What’s happening in Sri Lanka?
It is illegal to be gay in Sri Lanka.
The history of criminalisation of homosexuality in Sri Lanka is a hangover from the colonial era. The British Empire established a foothold on Sri Lanka in 1796, completing the invasion in 1815 when it took full control of the island. The British controlled Sri Lanka until 1948, when Independence was declared.
The criminal law of Sri Lanka prohibits anyone from engaging in ‘gross indecency’, however exactly what constitutes gross indecency is not defined.
In 2013, Equal Ground – an LGBTQ advocacy group in Sri Lanka – produced a report for submission to the Human Rights Committee in Geneva. In that report they claimed that the gross indecency provisions of the Sri Lankan penal code were used to specifically target same-sex intercourse between men. Equal Ground also claimed that LGBTQ people in Sri Lanka are subjected to arbitrary arrest and detention, as well as abuse and violence at the hands of the police.

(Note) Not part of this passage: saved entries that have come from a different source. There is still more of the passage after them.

DFT results

r²SCAN+rVV10 run on Pb2TiO4 (space group No. 129) finished: density = 7.40 g/cm³, energy above competing phases = 243 meV/atom, cohesive energy = 5.20 eV/atom, states at Fermi level = 0.30 per eV per atom
r²SCAN+rVV10 run on RuIrO5 (space group No. 2) finished: density = 8.47 g/cm³, energy above competing phases = 46 meV/atom, cohesive energy = 5.00 eV/atom, states at Fermi level = 0.32 per eV per atom
r²SCAN run on NiMo2N3 (space group No. 194) finished: density = 8.37 g/cm³, cohesive energy = 5.38 eV/atom, states at Fermi level = 0.257 per eV per atom
r²SCAN run on AlF3 (space group P41212) finished: density = 2.81 g/cm³, energy above competing phases = 230 meV/atom, cohesive energy = 5.20 eV/atom; vs lab value: AlF3 (R-3c): density = 3.197 g/cm³ (293 K), cohesive energy = 2067.5 kJ/mol (298.15 K, enthalpy of atomisation at 298 K)
r²SCAN+rVV10 run on CdAl2SnAs4 (space group No. 82) finished: density = 4.84 g/cm³, energy above competing phases = 13 meV/atom, cohesive energy = 3.45 eV/atom
r²SCAN run on trimanganese silicide (space group No. 107) finished: density = 6.36 g/cm³, cohesive energy = 3.81 eV/atom, states at Fermi level = 0.609 per eV per atom; vs lab value: Mn3Si (low temperature form, Fm-3m): density = 6.71 g/cm³ (pycnometry)
r²SCAN+U+rVV10 run on CaCu3MnTc3O12 (space group R-3) finished: density = 6.29 g/cm³, energy above competing phases = 8 meV/atom, states at Fermi level = 0.09 per eV per atom
r²SCAN run on Fe6Al5Ge (space group No. 10) finished: density = 5.85 g/cm³, energy above competing phases = 68 meV/atom, cohesive energy = 4.30 eV/atom, states at Fermi level = 0.41 per eV per atom
r²SCAN run on Mn2ZnC (space group No. 194) finished: density = 6.80 g/cm³, energy above competing phases = 20 meV/atom, cohesive energy = 3.97 eV/atom, states at Fermi level = 0.35 per eV per atom
r²SCAN run on Cu9Ge (space group No. 2) finished: density = 9.07 g/cm³, energy above competing phases = 6 meV/atom, states at Fermi level = 0.29 per eV per atom
r²SCAN run on AlGe3N5 (space group No. 33) finished: density = 4.78 g/cm³, cohesive energy = 4.73 eV/atom
r²SCAN+rVV10 run on Co5SiP2 (space group No. 38) finished: density = 6.80 g/cm³, energy above competing phases = 184 meV/atom, cohesive energy = 4.90 eV/atom, states at Fermi level = 0.17 per eV per atom
r²SCAN run on Zr3CoZn (space group No. 99), spin polarization neglected finished: density = 7.20 g/cm³, cohesive energy = 4.83 eV/atom, states at Fermi level = 0.686 per eV per atom
r²SCAN run on AuGaSiO5 (space group No. 39) finished: density = 5.15 g/cm³, energy above competing phases = 82 meV/atom, cohesive energy = 4.89 eV/atom
r²SCAN run on gallium suboxide (space group No. 14) finished: density = 5.39 g/cm³, energy above competing phases = 70 meV/atom, cohesive energy = 3.95 eV/atom, states at Fermi level = 0.11 per eV per atom; vs lab value: Ga2O (phase not stated): density = 4.77 g/cm³
r²SCAN+U run on ZnCoMn2O4 (space group I-42m) finished: density = 4.94 g/cm³, energy above competing phases = 29 meV/atom
r²SCAN+rVV10 run on HgGeTe (space group No. 156) finished: density = 8.19 g/cm³, energy above competing phases = 133 meV/atom, cohesive energy = 2.40 eV/atom, states at Fermi level = 0.21 per eV per atom
r²SCAN+rVV10 run on RbLiHfTeO6 (space group No. 146) finished: density = 6.49 g/cm³, energy above competing phases = 103 meV/atom, cohesive energy = 5.11 eV/atom
r²SCAN+rVV10 run on ZnRh2SnO6 (space group No. 29) finished: density = 7.61 g/cm³, energy above competing phases = 44 meV/atom, cohesive energy = 4.76 eV/atom
r²SCAN run on LaSc3InN5 (space group No. 1) finished: density = 5.65 g/cm³, energy above competing phases = 96 meV/atom, cohesive energy = 5.77 eV/atom
r²SCAN run on Cu3MoO3 (space group P21/m) finished: density = 6.32 g/cm³, energy above competing phases = 43 meV/atom, cohesive energy = 4.84 eV/atom, states at Fermi level = 0.19 per eV per atom
r²SCAN run on Mn2Pd (space group No. 227) finished: density = 8.12 g/cm³, energy above competing phases = 338 meV/atom, cohesive energy = 3.55 eV/atom, states at Fermi level = 0.65 per eV per atom
r²SCAN run on magnesium niobate (space group No. 19), spin polarization neglected finished: density = 5.08 g/cm³, cohesive energy = 6.47 eV/atom; vs lab value: MgNb2O6 (columbite, Pbcn): density = 5.04 g/cm³
r²SCAN run on Sc3N (space group No. 12) finished: density = 3.33 g/cm³, energy above competing phases = 100 meV/atom, cohesive energy = 5.22 eV/atom, states at Fermi level = 0.49 per eV per atom
r²SCAN+U+rVV10 run on manganese(III) fluoride (space group No. 88) finished: density = 2.68 g/cm³, energy above competing phases = 43 meV/atom; vs lab value: MnF3 (triclinic, distorted rhombohedral, P-1): density = 3.66 g/cm³ (powder, X-ray diffraction)
r²SCAN run on Ca2In (space group No. 166), spin polarization neglected finished: density = 3.24 g/cm³, cohesive energy = 2.59 eV/atom, states at Fermi level = 0.748 per eV per atom
r²SCAN run on lithium perrhenate (space group No. 186) finished: density = 2.84 g/cm³, energy above competing phases = 20 meV/atom, cohesive energy = 5.39 eV/atom; vs lab value: LiReO4 (phase not stated): density = 4.61 g/cm³
r²SCAN run on Hf3Si5 (space group No. 141) finished: density = 8.57 g/cm³, energy above competing phases = 8 meV/atom, cohesive energy = 5.94 eV/atom, states at Fermi level = 0.25 per eV per atom
r²SCAN run on ZrSi3 (space group No. 139) finished: density = 4.63 g/cm³, energy above competing phases = 255 meV/atom, cohesive energy = 5.16 eV/atom, states at Fermi level = 0.43 per eV per atom
r²SCAN run on Sr2AgF7 (space group No. 5) finished: density = 4.12 g/cm³, energy above competing phases = 28 meV/atom, cohesive energy = 4.27 eV/atom
r²SCAN run on calcium metaplumbate (space group No. 62) finished: density = 7.16 g/cm³, energy above competing phases = 18 meV/atom, cohesive energy = 4.61 eV/atom
r²SCAN+rVV10 run on beta-boron oxide finished: density = 3.13 g/cm³, energy above competing phases = -1301 meV/atom, cohesive energy = 6.81 eV/atom; vs lab value: density = 3.11 g/cm³ (B2O3-II); B2O3 (phase not stated): cohesive energy = 3145.7 kJ/mol (298 K, standard enthalpy of atomisation)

According to Equal Ground, while arrests under the gross indecency provisions don’t result in convictions or penalties, arrests result in bribery, blackmail, extortion, violence, or coerced sexual favours.
In November 2017, the Deputy Solicitor General stated that the government would move to decriminalise same-sex sexual activity. The law has also been declared unenforceable by the Supreme Court of Sri Lanka – this establishes a precedent in case law. However, there appears to be no appetite from the Sri Lankan government to reform the relevant legislation. LGBTQ people remain excluded from serving in the Sri Lankan military and there is no legal recognition of same-sex relationships.
While the legal position remains unclear, the socially conservative nature of Sri Lankan society contributes to creating an environment in which LGBTQ people remain particularly vulnerable.